Use the following data to calculate the \(K_{\mathrm{sp}}\) value for each solid. a. The solubility of \(\mathrm{CaC}_{2} \mathrm{O}_{4}\) is $4.8 \times 10^{-5} \mathrm{mol} / \mathrm{L}$ . b. The solubility of \(\mathrm{BiI}_{3}\) is $1.32 \times 10^{-5} \mathrm{mol} / \mathrm{L}$ .

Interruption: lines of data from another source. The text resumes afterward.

According to r2SCAN+rVV10, a surface N atom (bonded to H and Si, and to Si of the adsorbate; donating an H bond to N; level with the adsorbate-free surface's top heavy atom) beside the adsorbed product of the step N-H* + Si2H6 → N-SiH3* + SiH4 on β-Si3N4(0001) surface with 6.0 NH2 and 6.0 NH groups per nm² (adsorbed at an areal density of 0.67/nm²) (remark: the product may have lower forms) has a length of the N–H bond of 1.02 Å, a length of the N–Si bond of 1.73 Å, a N(surface)-Si(adsorbate) bond distance of 1.71 Å and a H···N distance as donor D in D–H···N of 2.03 Å.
r²SCAN predicts that zinc-blende BeS (F-43m) (+3% biaxial strain in the (001) plane) has a lowest Γ-point phonon frequency excluding acoustic modes (imaginary reported as negative) of 523.8 cm⁻¹. evGW0@r2SCAN predicts that BaSiN2 (I-42d) (+1.6% biaxial strain in the (110) plane) has a calculated E<sub>g</sub> (direct) of 3.761 eV. In the lab, unstrained BaSiN2 (Cmce) shows an optical gap of 4.1 eV (roughly, at an unstated temperature). OFR2 gives Co<sub>2</sub>NiSi<sub>2</sub> (P3m1) an E<sub>form</sub> of -0.4 eV/atom. GGA-PBEsol gives GaAl<sub>3</sub>La<sub>2</sub>Ca<sub>2</sub>Si<sub>4</sub> (Cm) a calculated bandgap of 0.0 eV. LC-ωPBE gives Na2Pb2S3 (C2/m) a calculated E<sub>g</sub> (direct) of 6.242 eV. PET-MAD-S 1.6 (machine-learned potential) gives Al5As3Sb2 (Imm2) an atomic volume of 25 Å^3/atom. r2SCAN+SOC predicts that AlZn<sub>2</sub>Ta (P4/mmm) (remark: doubtful) has a Fermi-surface average of v<sub>F</sub> of 7.399 10⁵ m/s. GGA-PBEsol gives AlTa<sub>2</sub>TiC<sub>2</sub> (P6<sub>3</sub>/mmc) (with the lattice vectors of TiMo<sub>2</sub>AlC<sub>2</sub>) a bulk resistivity at room temperature of 17 μΩ-cm. WC predicts that RuTi<sub>2</sub>Zr (P4/mmm) (remark: doubtful: it includes the strain energy of another functional's geometry) has an E<sub>form</sub> of -0.4 eV/atom. PET-OMat-S (machine-learned potential) gives In<sub>5</sub>AgS<sub>4</sub>Se<sub>4</sub> (P-42m) an elastic constant C<sub>44</sub> of 15.86 GPa, a VRH Poisson's ratio of 0.279, a polycrystalline longitudinal sound velocity of 3.066 km s⁻¹, a transverse acoustic velocity v<sub>T</sub> in polycrystalline form of 1.699 km s⁻¹ and a Debye temperature derived from elastic moduli of 184.2 K. DFT-LDA gives NbCdI4 (C2/m) a near-Fermi-level density of states (DOS, window half-width ≈ 0.2 eV) of 0.678 states/eV per atom. GW (G₀W₀@HSE06) gives Zn<sub>2</sub>CsBO<sub>3</sub>Cl<sub>2</sub> (R32) ((0001) in-plane biaxial strain of -1%) a calculated E<sub>g</sub> (direct) of 7.493 eV.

DFT results

Ca2Ir4InGe3 (P-4m2), under uniaxial strain of -2.4% in the [001] direction | r2SCAN+D3(BJ) | computed electronic band gap: 0.00 eV
Sr3CaO4 (Pm-3m) | DFT (PBEsol) | computed electronic band gap: 3.21 eV
germanium carbide (GeC) (R3m) | HSE06 hybrid DFT | computed electronic band gap: 2.89 eV
PdAgCuSe4 (Imma) | PBEsol+DMFT | computed electronic band gap: 0.00 eV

{"formula": "gas-phase reaction Zn(OH)2 → Zn(OH) + OH", "xc": "PBE0-D3(BJ)", "Zn-O bond length to the leaving ligand in the reactant [Å]": 1.754, "total bond order to the leaving ligand (Wiberg-Mayer analysis)": 0.51, "relaxed force constant of the bond that breaks [N/m]": 377, "QTAIM charge of the leaving ligand in the reactant [e]": -0.61, "vertical electronic dissociation energy (unrelaxed fragments) [kJ mol⁻¹]": 409}
{"formula": "gas-phase reaction Zn(hfac)2 → Zn(hfac) + hfac", "case": "hfac: hexafluoroacetylacetonato", "xc": "PBE0-D3(BJ)", "Zn-O bond length to the leaving ligand in the reactant [Å]": 1.941, "total bond order to the leaving ligand (Wiberg-Mayer analysis)": 0.41, "QTAIM charge of the leaving ligand in the reactant [e]": -0.70, "vertical electronic dissociation energy (unrelaxed fragments) [kJ mol⁻¹]": 473}
{"formula": "gas-phase reaction Zn(OEt)2 → Zn(OEt) + OEt", "xc": "PBE0-D3(BJ)", "Zn-O bond length to the leaving ligand in the reactant [Å]": 1.757, "total bond order to the leaving ligand (Wiberg-Mayer analysis)": 0.48, "relaxed force constant of the bond that breaks [N/m]": 357, "QTAIM charge of the leaving ligand in the reactant [e]": -0.61, "vertical electronic dissociation energy (unrelaxed fragments) [kJ mol⁻¹]": 350}
{"formula": "gas-phase reaction ZnCl(acac) → ZnCl + acac", "case": "acac: acetylacetonato", "xc": "PBE0-D3(BJ)", "Zn-O bond length to the leaving ligand in the reactant [Å]": 1.911, "total bond order to the leaving ligand (Wiberg-Mayer analysis)": 0.45, "QTAIM charge of the leaving ligand in the reactant [e]": -0.65, "vertical electronic dissociation energy (unrelaxed fragments) [kJ mol⁻¹]": 463}
{"formula": "gas-phase reaction Zn(OiPr)2 → Zn(OiPr) + OiPr", "xc": "PBE0-D3(BJ)", "Zn-O bond length to the leaving ligand in the reactant [Å]": 1.759, "total bond order to the leaving ligand (Wiberg-Mayer analysis)": 0.48, "relaxed force constant of the bond that breaks [N/m]": 352, "QTAIM charge of the leaving ligand in the reactant [e]": -0.60, "vertical electronic dissociation energy (unrelaxed fragments) [kJ mol⁻¹]": 357}
{"formula": "the gas-phase reaction ZnMe(OPh) → ZnMe + OPh", "xc": "PBE0-D3(BJ)", "Zn-O bond length to the leaving ligand in the reactant [Å]": 1.783, "total bond order to the leaving ligand (Wiberg-Mayer analysis)": 0.35, "relaxed force constant of the bond that breaks [N/m]": 311, "QTAIM charge of the leaving ligand in the reactant [e]": -0.69, "vertical electronic dissociation energy (unrelaxed fragments) [kJ mol⁻¹]": 334}
{"formula": "gas-phase reaction ZnEt2(OMe2) → ZnEt2 + Me2O", "xc": "PBE0-D3(BJ)", "remark": "a ligand is only loosely held", "Zn-O bond length to the leaving ligand in the reactant [Å]": 2.468, "total bond order to the leaving ligand (Wiberg-Mayer analysis)": 0.04, "QTAIM charge of the leaving ligand in the reactant [e]": 0.01, "vertical electronic dissociation energy (unrelaxed fragments) [kJ mol⁻¹]": 34}
{"formula": "the gas-phase reaction ZnMe(O2CH) → ZnMe + O2CH", "xc": "PBE0-D3(BJ)", "Zn-O bond length to the leaving ligand in the reactant [Å]": 2.051, "total bond order to the leaving ligand (Wiberg-Mayer analysis)": 0.34, "QTAIM charge of the leaving ligand in the reactant [e]": -0.71, "vertical electronic dissociation energy (unrelaxed fragments) [kJ mol⁻¹]": 461}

Simulation summary

## the coincidence interface of Al3Sc(111) with Ti(0001), matched at 1:4 surface cells, rotated by 0°, Ti strained by -1.6% and -1.6%
r2SCAN+rVV10 results
remark: not checked against measurements; an idealized interface
work of cleaving inside the Al3Sc, leaving its interfacial layer attached: 2.94 J/m²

1. From the given data, the solubility of \(\mathrm{CaC}_{2}\mathrm{O}_{4}\) is \(4.8 \times 10^{-5}\) \(\mathrm{mol} / \mathrm{L}\) which means that for every mole of \(\mathrm{CaC}_{2}\mathrm{O}_{4}\) that dissolves, we will get one mole of \(\mathrm{Ca}^{2+}\) and two moles of \(\mathrm{C}_{2}\mathrm{O}_{4}^{2-}\). So, the concentrations of the ions in the saturated solution are: \[ [\mathrm{Ca}^{2+}] = 4.8 \times 10^{-5} \mathrm{M} \] \[ [\mathrm{C}_{2}\mathrm{O}_{4}^{2-}] = 2(4.8 \times 10^{-5})\mathrm{M} \] 2. Using these concentrations, calculate the solubility product constant, \(K_{\mathrm{sp}}\), for \(\mathrm{CaC}_{2} \mathrm{O}_{4}\) as follows: \[ K_{\mathrm{sp}} = [\mathrm{Ca}^{2+}][(\mathrm{C}_{2}\mathrm{O}_{4}^{2-})]^2 = (4.8 \times 10^{-5}) (2( 4.8 \times 10^{-5}))^2 \] 3. Solve for \(K_{\mathrm{sp}}\): \[ K_{\mathrm{sp}} = 2.95 \times 10^{-12} \]

1. From the given data, the solubility of \(\mathrm{BiI}_{3}\) is \(1.32 \times 10^{-5}\) \(\mathrm{mol} / \mathrm{L}\) which means that for every mole of \(\mathrm{BiI}_{3}\) that dissolves, we will get one mole of \(\mathrm{Bi}^{3+}\) and three moles of \(\mathrm{I}^{-}\). So, the concentrations of the ions in the saturated solution are: \[ [\mathrm{Bi}^{3+}] = 1.32 \times 10^{-5} \mathrm{M} \] \[ [\mathrm{I}^{-}] = 3(1.32 \times 10^{-5})\mathrm{M} \] 2. Using these concentrations, calculate the solubility product constant, \(K_{\mathrm{sp}}\), for \(\mathrm{BiI}_{3}\) as follows: \[ K_{\mathrm{sp}} = [\mathrm{Bi}^{3+}][(\mathrm{I}^{-})]^3 = (1.32 \times 10^{-5}) (3( 1.32 \times 10^{-5}))^3 \] 3. Solve for \(K_{\mathrm{sp}}\): \[ K_{\mathrm{sp}} = 1.04 \times 10^{-32} \]